What this task involves –
The data below must be returned in full and exactly.

Available data –

-*-*-

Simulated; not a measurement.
{"formula": "RaCu3O4", "space_group": "Cmmm", "property": "magnetic ground state among collinear orders", "method": {"name": "r²SCAN+U (U = 3 eV on Cu)", "program": "dft", "known_error": "It can choose the wrong order, or give one to a crystal that really has none, and on three antiferromagnets of divalent Cu in our tests, r²SCAN with a U made the strongest coupling 1.3 to 1.9 times the measured one."}, "notes": ["The moments are spins alone, and a site's is that within a sphere whose radius is about 0.4 of its atom's shortest bond.", "A label such as Cu1 counts that element's sites, in the structure's order.", "The values with spin–orbit coupling rest on a further run, with no atom moved and the spins started along c. All the others leave it out.", "Nearly all the compounds of Ra from which the hull is built are copies of like elements' compounds, so a missing competing phase is likelier than usual.", "In our tests on ten oxides and oxychlorides of divalent Cu, the gap in r²SCAN with a U missed measured ones by 0.4 eV on average, and was from 1.0 too narrow to 0.4 too wide."], "caution": "Some of these results are doubtful; see the notes after them.", "values": {"magnetic_order": "antiferromagnetic", "kind_of_order_is_decided_in_this_method": true, "net_moment_μB_per_formula_unit": 0.0, "site_moments_μB": {"Cu1": [0.56, -0.56], "Cu2": [0.62, -0.62], "O": [0.1, -0.1]}, "with_spin_orbit": {"sizes_of_spin_moments_μB": {"Cu": 0.6}}, "without_it_on_the_same_k_points": {"sizes_of_spin_moments_μB": {"Cu": 0.6}}, "list_of_orders": [{"order": "the ground state's order (spins opposed in all of the Cu2–Cu2 pairs at 2.77 Å, none of the Cu1–Cu2 pairs at 2.79 Å, all at 3.89 Å and all of the Cu1–Cu1 pairs at 4.14 Å)", "energy_meV_per_magnetic_atom": -1.8}, {"order": "spins opposed in all of the Cu2–Cu2 pairs at 2.77 Å, none of the Cu1–Cu2 pairs at 2.79 Å, all at 3.89 Å and none of the Cu1–Cu1 pairs at 4.14 Å", "energy_meV_per_magnetic_atom": -1.0}, {"order": "spins opposed in none of the Cu2–Cu2 pairs at 2.77 Å, all of the Cu1–Cu2 pairs at 2.79 Å, all at 3.89 Å and all of the Cu1–Cu1 pairs at 4.14 Å", "energy_meV_per_magnetic_atom": -0.8}, {"order": "spins opposed in none of the Cu2–Cu2 pairs at 2.77 Å, all of the Cu1–Cu2 pairs at 2.79 Å, all at 3.89 Å and none of the Cu1–Cu1 pairs at 4.14 Å", "energy_meV_per_magnetic_atom": 0}]}, "structure": {"cell": {"a": 5.548, "b": 11.024, "c": 4.141}, "sites": [["Ra", "2a", 0, 0, 0], ["Cu", "2c", 0.5, 0, 0.5], ["Cu", "4j", 0, 0.2474, 0.5], ["O", "8q", 0.241, 0.3718, 0.5]], "relaxed_in": "r²SCAN+U (U = 3 eV on Cu)", "starting_structure": "a guess, made by putting other elements into another crystal's structure, with its cell estimated from like compounds, by learned potentials and a fit to DFT's volumes"}, "ground_state": {"method": "r²SCAN+U", "program": "dft", "energy_above_hull_meV_per_atom": 0}, "notes_on_the_results": {"notes": ["By their coarse meshes of k-points, the list's energies can be several meV off.", "Spins are opposed in all of the Cu2–Cu2 pairs at 2.77 Å and in none of the Cu1–Cu2 pairs at 2.78 Å. The pairs that O bridges at over 140° are Cu–O–Cu at 3.89 Å (176°), all opposed.", "This is the lowest state found from 14 collinear starts. The list's distances and energies, per Cu, are from rougher runs with fewer k-points, on the structure relaxed from parallel spins. With the two compared states relaxed and with the full k-points, this state lies 1.6 meV per Cu below the state that parallel spins led to. Some spins of a parallel start turned over by themselves, so there is no relaxed parallel state to compare with. The list leaves out further states, from +57 up.", "The electrons with a U may settle in several states, and this is the lowest that a search found in this cell."]}}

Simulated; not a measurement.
{"formula": "NiPdF2", "space_group": "R-3m", "property": "magnetocrystalline anisotropy and orbital moments", "method": {"name": "r²SCAN with spin–orbit coupling, by second variation with a local stand-in for r²SCAN's exchange–correlation kernel in the spins' response", "program": "dft", "known_error": "On 20 ferromagnetic metals in our tests, given their measured structures and orders, it had the measured easy direction for 15 and the anisotropy constant within a factor of two for 10, but another order can reverse its sign."}, "notes": ["These values belong to the calculated collinear order, which may well not be the real one, and another order would have others.", "The finest k-mesh has 3,200 points, with 72 empty bands and a smearing of 0.1 eV.", "The remaining notes are on the crystal's structure and ground state.", "r²SCAN+U+rVV10 can choose the wrong magnetic order, or give one to a crystal that really has none."], "caution": "The crystal's structure or ground state is in some doubt; see the notes after the results.", "structure": {"cell": {"a": 2.869, "c": 23.519}, "sites": [["Ni", "3a", 0, 0, 0], ["Pd", "3b", 0, 0, 0.5], ["F", "6c", 0, 0, 0.3793]], "relaxed_in": "r²SCAN+U+rVV10 (U = 2.4 eV on Ni)", "starting_structure": "a calculated one from the Alexandria database"}, "values": {"anisotropy_constant_MJ_per_m3": null}, "ground_state": {"method": "r²SCAN+U+rVV10", "program": "dft", "energy_above_hull_meV_per_atom": 533, "magnetic_order": "antiferromagnetic", "kind_of_order_is_decided_in_this_method": false}, "notes_on_the_results": {"notes": ["None of the figures below is given as a value, since it is an oxide or a halide that comes out as a metal, which is often false and then spoils the anisotropy.", "Spin–orbit coupling is added to the collinear state by second variation. In r²SCAN the spin moments within atomic spheres are Ni ±1.67, Pd ±0.26, F ±0.12 μB. This calculation leaves out the U, so its moments and gap differ from the ground state's.", "The spins come out lying in the plane at right angles to c. Along c they cost 0.378 meV per magnetic atom more, so K = −1.08 MJ/m³, to within about 0.13 from the k-points and their smearing.", "Orbital moments within atomic spheres, in second variation, with the spins along c and then along a, and positive where parallel to the atom's spin: Ni 0.078 and 0.079; Pd 0.046 and 0.094 μB.", "In the calculated order, spins are parallel out to 7.59 Å, and opposed in all of the Ni–Ni pairs at 8.01 Å and in all at 8.51 Å. The real crystal's pattern can be another.", "The remaining notes are on the crystal's structure and ground state.", "The crystal's strongest bonds, judged by their lengths, formed layers before its relaxation, and now form a three-dimensional network.", "The magnetic order is undecided, since the lowest states are too close to rank with confidence.", "The crystal comes out as a metal with its U, which suits insulators: a U favours moments, and an order of charges or orbitals that would open a gap can be missed."]}, "run_times": {"this_property": ["r²SCAN single point with force-theorem magnetic anisotropy (8 atoms, 400 k-points, spin-polarised): 1.8 min on 4 vCPUs (AMD EPYC).", "r²SCAN single point with force-theorem magnetic anisotropy (8 atoms, 400 k-points, 3,200-point k-mesh for the non-self-consistent bands, spin-polarised): 90 s on 16 vCPUs (AMD EPYC).", "pymatgen, Ewald sums of magnetic dipoles: 1 s on 4 vCPUs (AMD EPYC).", "Together these used 31 vCPU-minutes."]}}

-*-*-

Exercise response –
Simulated; not a measurement.
{"formula": "RaCu3O4", "space_group": "Cmmm", "property": "magnetic ground state among collinear orders", "method": {"name": "r²SCAN+U (U = 3 eV on Cu)", "program": "dft", "known_error": "It can choose the wrong order, or give one to a crystal that really has none, and on three antiferromagnets of divalent Cu in our tests, r²SCAN with a U made the strongest coupling 1.3 to 1.9 times the measured one."}, "notes": ["The moments are spins alone, and a site's is that within a sphere whose radius is about 0.4 of its atom's shortest bond.", "A label such as Cu1 counts that element's sites, in the structure's order.", "The values with spin–orbit coupling rest on a further run, with no atom moved and the spins started along c. All the others leave it out.", "Nearly all the compounds of Ra from which the hull is built are copies of like elements' compounds, so a missing competing phase is likelier than usual.", "In our tests on ten oxides and oxychlorides of divalent Cu, the gap in r²SCAN with a U missed measured ones by 0.4 eV on average, and was from 1.0 too narrow to 0.4 too wide."], "caution": "Some of these results are doubtful; see the notes after them.", "values": {"magnetic_order": "antiferromagnetic", "kind_of_order_is_decided_in_this_method": true, "net_moment_μB_per_formula_unit": 0.0, "site_moments_μB": {"Cu1": [0.56, -0.56], "Cu2": [0.62, -0.62], "O": [0.1, -0.1]}, "with_spin_orbit": {"sizes_of_spin_moments_μB": {"Cu": 0.6}}, "without_it_on_the_same_k_points": {"sizes_of_spin_moments_μB": {"Cu": 0.6}}, "list_of_orders": [{"order": "the ground state's order (spins opposed in all of the Cu2–Cu2 pairs at 2.77 Å, none of the Cu1–Cu2 pairs at 2.79 Å, all at 3.89 Å and all of the Cu1–Cu1 pairs at 4.14 Å)", "energy_meV_per_magnetic_atom": -1.8}, {"order": "spins opposed in all of the Cu2–Cu2 pairs at 2.77 Å, none of the Cu1–Cu2 pairs at 2.79 Å, all at 3.89 Å and none of the Cu1–Cu1 pairs at 4.14 Å", "energy_meV_per_magnetic_atom": -1.0}, {"order": "spins opposed in none of the Cu2–Cu2 pairs at 2.77 Å, all of the Cu1–Cu2 pairs at 2.79 Å, all at 3.89 Å and all of the Cu1–Cu1 pairs at 4.14 Å", "energy_meV_per_magnetic_atom": -0.8}, {"order": "spins opposed in none of the Cu2–Cu2 pairs at 2.77 Å, all of the Cu1–Cu2 pairs at 2.79 Å, all at 3.89 Å and none of the Cu1–Cu1 pairs at 4.14 Å", "energy_meV_per_magnetic_atom": 0}]}, "structure": {"cell": {"a": 5.548, "b": 11.024, "c": 4.141}, "sites": [["Ra", "2a", 0, 0, 0], ["Cu", "2c", 0.5, 0, 0.5], ["Cu", "4j", 0, 0.2474, 0.5], ["O", "8q", 0.241, 0.3718, 0.5]], "relaxed_in": "r²SCAN+U (U = 3 eV on Cu)", "starting_structure": "a guess, made by putting other elements into another crystal's structure, with its cell estimated from like compounds, by learned potentials and a fit to DFT's volumes"}, "ground_state": {"method": "r²SCAN+U", "program": "dft", "energy_above_hull_meV_per_atom": 0}, "notes_on_the_results": {"notes": ["By their coarse meshes of k-points, the list's energies can be several meV off.", "Spins are opposed in all of the Cu2–Cu2 pairs at 2.77 Å and in none of the Cu1–Cu2 pairs at 2.78 Å. The pairs that O bridges at over 140° are Cu–O–Cu at 3.89 Å (176°), all opposed.", "This is the lowest state found from 14 collinear starts. The list's distances and energies, per Cu, are from rougher runs with fewer k-points, on the structure relaxed from parallel spins. With the two compared states relaxed and with the full k-points, this state lies 1.6 meV per Cu below the state that parallel spins led to. Some spins of a parallel start turned over by themselves, so there is no relaxed parallel state to compare with. The list leaves out further states, from +57 up.", "The electrons with a U may settle in several states, and this is the lowest that a search found in this cell."]}}

Simulated; not a measurement.
{"formula": "NiPdF2", "space_group": "R-3m", "property": "magnetocrystalline anisotropy and orbital moments", "method": {"name": "r²SCAN with spin–orbit coupling, by second variation with a local stand-in for r²SCAN's exchange–correlation kernel in the spins' response", "program": "dft", "known_error": "On 20 ferromagnetic metals in our tests, given their measured structures and orders, it had the measured easy direction for 15 and the anisotropy constant within a factor of two for 10, but another order can reverse its sign."}, "notes": ["These values belong to the calculated collinear order, which may well not be the real one, and another order would have others.", "The finest k-mesh has 3,200 points, with 72 empty bands and a smearing of 0.1 eV.", "The remaining notes are on the crystal's structure and ground state.", "r²SCAN+U+rVV10 can choose the wrong magnetic order, or give one to a crystal that really has none."], "caution": "The crystal's structure or ground state is in some doubt; see the notes after the results.", "structure": {"cell": {"a": 2.869, "c": 23.519}, "sites": [["Ni", "3a", 0, 0, 0], ["Pd", "3b", 0, 0, 0.5], ["F", "6c", 0, 0, 0.3793]], "relaxed_in": "r²SCAN+U+rVV10 (U = 2.4 eV on Ni)", "starting_structure": "a calculated one from the Alexandria database"}, "values": {"anisotropy_constant_MJ_per_m3": null}, "ground_state": {"method": "r²SCAN+U+rVV10", "program": "dft", "energy_above_hull_meV_per_atom": 533, "magnetic_order": "antiferromagnetic", "kind_of_order_is_decided_in_this_method": false}, "notes_on_the_results": {"notes": ["None of the figures below is given as a value, since it is an oxide or a halide that comes out as a metal, which is often false and then spoils the anisotropy.", "Spin–orbit coupling is added to the collinear state by second variation. In r²SCAN the spin moments within atomic spheres are Ni ±1.67, Pd ±0.26, F ±0.12 μB. This calculation leaves out the U, so its moments and gap differ from the ground state's.", "The spins come out lying in the plane at right angles to c. Along c they cost 0.378 meV per magnetic atom more, so K = −1.08 MJ/m³, to within about 0.13 from the k-points and their smearing.", "Orbital moments within atomic spheres, in second variation, with the spins along c and then along a, and positive where parallel to the atom's spin: Ni 0.078 and 0.079; Pd 0.046 and 0.094 μB.", "In the calculated order, spins are parallel out to 7.59 Å, and opposed in all of the Ni–Ni pairs at 8.01 Å and in all at 8.51 Å. The real crystal's pattern can be another.", "The remaining notes are on the crystal's structure and ground state.", "The crystal's strongest bonds, judged by their lengths, formed layers before its relaxation, and now form a three-dimensional network.", "The magnetic order is undecided, since the lowest states are too close to rank with confidence.", "The crystal comes out as a metal with its U, which suits insulators: a U favours moments, and an order of charges or orbitals that would open a gap can be missed."]}, "run_times": {"this_property": ["r²SCAN single point with force-theorem magnetic anisotropy (8 atoms, 400 k-points, spin-polarised): 1.8 min on 4 vCPUs (AMD EPYC).", "r²SCAN single point with force-theorem magnetic anisotropy (8 atoms, 400 k-points, 3,200-point k-mesh for the non-self-consistent bands, spin-polarised): 90 s on 16 vCPUs (AMD EPYC).", "pymatgen, Ewald sums of magnetic dipoles: 1 s on 4 vCPUs (AMD EPYC).", "Together these used 31 vCPU-minutes."]}}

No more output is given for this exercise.